Snapshots: Day 201
The Snapshot: “Until the day Samuel died, he did not go to see Saul again, though Samuel mourned for him.” (1 Sam 15:35a) Saul has blown it and been told he will lose the kingdom. He will eventually die in battle. Samuel can do no more; it’s a lost cause. But note this: until he himself died, Samuel mourned for Saul. God’s men and women ache for God’s reputation, God’s cause, God’s people, even when the people blow it. Lost potential, what could have been never apprehended, people who were just too shallow, got side-tracked by the world (Mt 13:18-23) and so on, who never received all the goodness God was handing out. This indeed is a real cause for mourning and grief. How tragic. Let’s make sure we’re not those who miss it.
Further Consideration: There are two sides to Christian experience; there is praise, worship, and thanksgiving for the wonders of all that God does for us, and there are the sorrows and sadnesses for the failings of mankind, of others and of ourselves. I suspect this second group often escape our thoughts; in some ways they are too great a burden to carry. Guilt and shame we take to the foot of the Cross, it is the only way to deal with them.
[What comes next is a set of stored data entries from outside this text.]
Calculated properties

HSE06 gives Li2ThBi2 [P-3m1] (at 2 GPa) an electron band mass of 0.31 m₀.
r2SCAN predicts that Mg4Pt3Zn [P4/mmm] has a mass density of 9.851 g/cc, an average nearest-neighbor distance of 2.734 angstrom, an a-axis length of 4.237 angstrom, a c-axis lattice parameter of 7.023 angstrom and an average nearest-neighbor distance at the 12-coordinate Zn site of 2.857 angstrom.
LDA predicts that Ti4Si3Ge [P2/m] (+4.5% uniaxial strain along [100]) has a D(E) averaged from about 0.2 eV below to about 0.2 eV above E$_F$ of 0.619 states/eV per atom.
PBEsol predicts that FrAgCu2S2 [C2/m] (C2/m order with 33% unlike pairs) has an average volume per atom of 28.5 Å3/atom.
PBEsol gives GaInCr$_8$ [P4/m, no. 83] (strained +1.5% in shear between [110] and [001]) a calculated band gap E$_g$ of 0.00 eV.
r2SCAN gives AlKSiO$_4$ [I$\bar{4}$, no. 82] ((001) plane strained biaxially by -1.5%) an electron band mass of 0.51 m₀.
PBEsol gives Cu$_3$Nb [Fm$\bar{3}$m, no. 225] a lowest optical phonon frequency at Γ (imaginary shown as negative) of 172.3 1/cm, a R at 589 nm of 54.84 %, a refractive index at 589 nm of 2.694, an extinction coefficient at 589 nm of 3.196, a refractive index at 193 nm of 1.517 and an extinction coefficient at 193 nm of 2.394.
HSE06 predicts that GaK$_6$BAs$_4$ [C2, no. 5] has a ΔH$_f$ of -0.43 eV per atom.
r2SCAN+D4 gives C$_{18}$H$_4$F$_4$N$_4$O$_4$ [P$\bar{1}$, no. 2] (remark: doubtful) an electron band mass of 4.08 m₀.
r2SCAN gives CoNi5Si6 [Pmm2] a ΔH$_f$ of -0.41 eV per atom.
LDA gives Au$_2$PtMg$_3$ [P4/mmm, no. 123] (remark: without LO-TO splitting) a highest phonon wavenumber at q = 0 (without LO–TO splitting) of 316 1/cm.
PET-OMat-S (machine-learned potential) gives In$_2$Cd$_4$AsPN$_8$ [Pm, no. 6] a ΔH$_f$ of 0.06 eV per atom.
r2SCAN gives AlAgPtRh [F$\bar{4}$3m, no. 216] a D(E) averaged from about 0.2 eV below to about 0.2 eV above E$_F$ of 0.562 states/eV per atom and a mean Fermi velocity ⟨v$_F$⟩ of 4.651 10⁵ m/s.
optB86b-vdW+U predicts that Mn2HfTeO8 [Cmmm] (spins ferromagnetic) has a net spin moment of 0.54 μB per atom.
GAM gives Al$_{10}$Co$_2$NbTaTi$_2$ [I4/mmm, no. 139] a calculated band gap E$_g$ of 0.00 eV.
PBEsol predicts that CdCo$_3$Ca$_2$ [R$\bar{3}$m, no. 166] (120° spin configuration) has an average nearest-neighbor distance of 2.718 angstrom.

Samuel mourning for Saul – while he is still alive – is a challenging thought. Samuel had been part of the process that had brought Saul to kingship. Samuel had been on the end of the complaints of the people who demanded they have a king like other nations. He had prophesied over Saul and seen the potential for both good and bad, he had had to rebuke Saul for his failures and then, when the Lord says He will replace him with a man after his own heart, I would suggest that Samuel senses, catches and shares something of God’s heart that is sad that Saul doesn’t live up to the people’s expectations and his potential.
This is a whole area fraught with danger, the danger of letting the enemy dump guilt upon us for not being what we could be. There was the father who cried to Jesus, “I do believe; help me overcome my unbelief!” (Mk 9:24) and in that is the recognition that we are believers who still struggle with unbelief AND we need the Lord’s help to overcome that. All such thoughts drive us back to the Cross with the acknowledgement that none of us is perfect and we all fall short of the potential, the glory that God offers us (Rom 3:23) – and we have to learn to live with that, the recognition that we have great potential but, for a myriad of reasons, we often don’t achieve that potential – and yet God still loves us and called and saved us knowing we were like this. There are times when we will really see this paradox and mourn but yet for most of the time just live with it. We cannot live with constant mourning and so have to balance it with the wonder and praise view of our lives.